As I’m now starting to get more serious about writing novels, I recently made a list of the next few books I want to write after the one I’m working on, and I ran into an unexpected side effect: knowing what the next few items in the queue are has somehow made writing a novel feel far more doable. It’s now a task that has an ending, rather than being something with no end in sight.
Sidenote: I’m not sure how much I’ll talk here about the novel in progress, at least not until I finish a full draft, but I do plan to talk about tools and process. (For example, I’ll write more about this later, but I’m using Vim with a Git repo and a post-commit hook that generates a print-ready proof PDF of the full book via TeX whenever I commit.)
I’m currently working on a short story (working title is “A Glass Darkly”), outlining the whole thing before I write it. For a while I thought I might be a discovery writer, but I’ve learned that I do better if I have a solid plan. Figuring out the structure of the story beforehand — the overall arc, the individual scene arcs, the character arcs, etc. — seems to help me write better stories, and not to panic when I get to the middle and usually have no idea what should come next. Structure is my friend.
Anyway, I’m wrapping up the outline (figuring out the middle, as it happens), and should have a first draft banged out a week or so after that. This time, rather than releasing it on my site immediately after I finish it, I’m going to start submitting it to magazines, something I haven’t done before. Racking up a few rejection slips will be a good thing for me as a writer, I think. (Sidenote: I’m very much on the fence re: trying to get my fiction traditionally published vs. self-publishing it. But that’s a topic for another post.)

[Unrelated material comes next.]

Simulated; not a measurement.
{"formula": "Sr2Au3Sb", "space_group": "Fmmm", "property": "optical response and colour of a metal", "method": {"name": "r²SCAN", "program": "dft", "known_error": "In our tests on 21 metals, its reflectance near 633 nm missed the measured one by 4 percentage points in the median, but by 19 to 28 in copper, TiN and AuAl₂, and in an earlier test by 38 in VN."}, "notes": ["The spectrum is that of independent particles, without local fields or spin–orbit coupling. The free electrons' damping isn't calculated, but taken as 0.1 eV. The transitions between bands are smeared by 0.1 eV, and their lifetimes, which would smooth peaks and dips, are left out.", "A reflectance is a flat surface's at normal incidence, and the colour is that of its mirror reflection in daylight. They and ε are means over polarisations. The film is free-standing and has that mean ε, and the sunlight is AM1.5G. The sphere is far smaller than the wavelength, and a value for a range is a mean over photon energy.", "r²SCAN puts the filled d bands of Au too high, so any transitions from them begin too low, in a true metal by some tenths of an eV.", "The lowest plasmon is taken as the first energy at which ε₁ rises through zero with an ε₂ under 2, or under 5 if that zero is sharp. The strongest peak of energy loss can lie far higher. Over 8 eV ε₁ often grazes zero, so the plasmon can be many eV wide, and another zero could have counted. Its energy hasn't been tested against measurement."], "values": {"unscreened_plasma_energy_of_free_electrons_eV": 3.21, "least_unscreened_plasma_energy_over_polarisations_eV": 0.9, "polarisation_of_plasmon_and_onset": "along c", "lowest_plasmon_eV": 9.1, "interband_onset_eV": null, "reflectance_percent": {"450 nm": 43, "550 nm": 45, "633 nm": 53, "650 nm": 53}, "permittivity_at_633_nm": {"ε1": -2.8, "ε2": 15}, "interband_ε2": {"0.5 eV": 12, "0.75 eV": 21, "1 eV": 22, "1.25 eV": 22, "1.5 eV": 20, "2 eV": 14, "3 eV": 8.2, "5 eV": 6.0}, "plasmonic_quality_−ε1/ε2_at_633_nm": 0.19, "colour_CIELAB": {"L*": 75, "a*": 3, "b*": 5, "C*": 6}, "sunlight_absorbed_by_an_opaque_piece_percent": 50, "daylight_through_a_10_nm_film_percent": 38, "width_of_hyperbolic_range_eV": 0.15, "absorption_of_a_small_sphere_in_water_um2_per_um3": {"400 to 700 nm": 22, "700 to 1350 nm": 4.3}, "mean_interband_ε2_from_800_to_2500_nm": 21}, "structure": {"cell": {"a": 8.211, "b": 9.533, "c": 16.496}, "sites": [["Sr", "8f", 0.25, 0.25, 0.25], ["Sr", "8g", 0.2352, 0, 0], ["Au", "8i", 0, 0, 0.1676], ["Au", "16m", 0, 0.2492, 0.0833], ["Sb", "8i", 0, 0, 0.336]], "relaxed_in": "r²SCAN", "starting_structure": "a calculated one from the Alexandria database"}, "ground_state": {"method": "r²SCAN", "program": "dft", "energy_above_hull_meV_per_atom": 43, "magnetic_order": "none"}, "notes_on_the_results": {"notes": ["The free electrons' plasma energy is 3.21 eV (0.9 along a, 3.8 along b and 3.9 along c). The plasmon is given for light polarised along c, where the crystal conducts best. That polarisation's ε₁ first rises through zero at 0.78 eV, but with an ε₂ of 27 that is too damped to count as a plasmon. The lowest zero that is sharp, or has little loss, is the plasmon at 9.10 eV.", "Up to 8 eV, the mean ε₂ of the transitions between bands has a local peak of 25 at 1.1 eV. For light polarised along c, the ε₂ of the transitions between bands is already over 1 at 0.3 eV, the lowest energy that is looked at, so no onset is given. A clear window, in which it stays under 1 just above the plasmon, is looked for only where the plasmon lies under 5 eV.", "At 633 nm, by axis, ε is 5.1 + 13i along a, −8.0 + 18i along b and −5.4 + 14i along c. Depending on the polarisation, it reflects 41% along a, 62% along b and 57% along c, a contrast of 21 points.", "The absorption of a small sphere of it in water has no strong, clear peak between 0.5 and 5 eV, but rises to 62 μm² per μm³ by 5 eV. The sphere's plasmon needs ε₁ near −3.5 and a small ε₂.", "From 0.3 eV, the lowest energy that is looked at, to 0.45 eV the crystal is hyperbolic: ε₁ is negative for one polarisation and positive for another, and in both larger in size than ε₂. The loss matters least at 0.35 eV, where ε is 7.6 + 3.3i along a, −70 + 37i along b and −81 + 37i along c. Its upper end is set by the negative ε₁, and just beyond it ε is −26 + 28i along c."]}, "run_times": {"this_property": ["r²SCAN single point with independent-particle optics (12 atoms, 192 k-points, 48-point k-mesh for the optics, 202 bands, k·p interpolation between the k-points): 86 s on 4 vCPUs (AMD EPYC)."]}}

Tool-wise, I put together a Google spreadsheet for tracking daily word counts, but I realized that when I’m not drafting — when I’m outlining — it doesn’t make sense. Time spent (plus deadlines) is a better metric. So I’ve revised my spreadsheet to track minutes instead.
I’ve also been itching to have a better place to do the actual outlining and writing. This may just be my neverending toolmaking itch, but I think it’ll help me be more productive. I want to write an outline, then flesh it out in place into a list of scenes, then flesh that out into an actual draft. A simplified version of the snowflake method, basically. Forest, trees, branches, leaves.
While you could do this fairly easily in Word or any other writing app, some of the other bits I want (easily moving between levels of abstraction, drag and drop reordering of scenes, etc.) might not be as easy, so to work through the ideas and figure out what I really need, I’m working on a new web app called Storybook. I built an initial prototype a few months ago, but it isn’t very good, for a number of reasons (it isn’t mobile-friendly, it’s too cluttered, etc.). I’m in the middle of rethinking how it should work, and I think I’ve got a better handle now on how the UI should work.
A final word: back in my younger days, I would build tools and then stop using them after a short time. I’m not entirely sure what changed, but now the tools I build stick with me a lot longer, and I can easily see the productivity gains from using them. Toolmaking does take time away from whatever it is the tool is supposed to help me with (writing, in this case), but I’ve found it to be well worth the investment.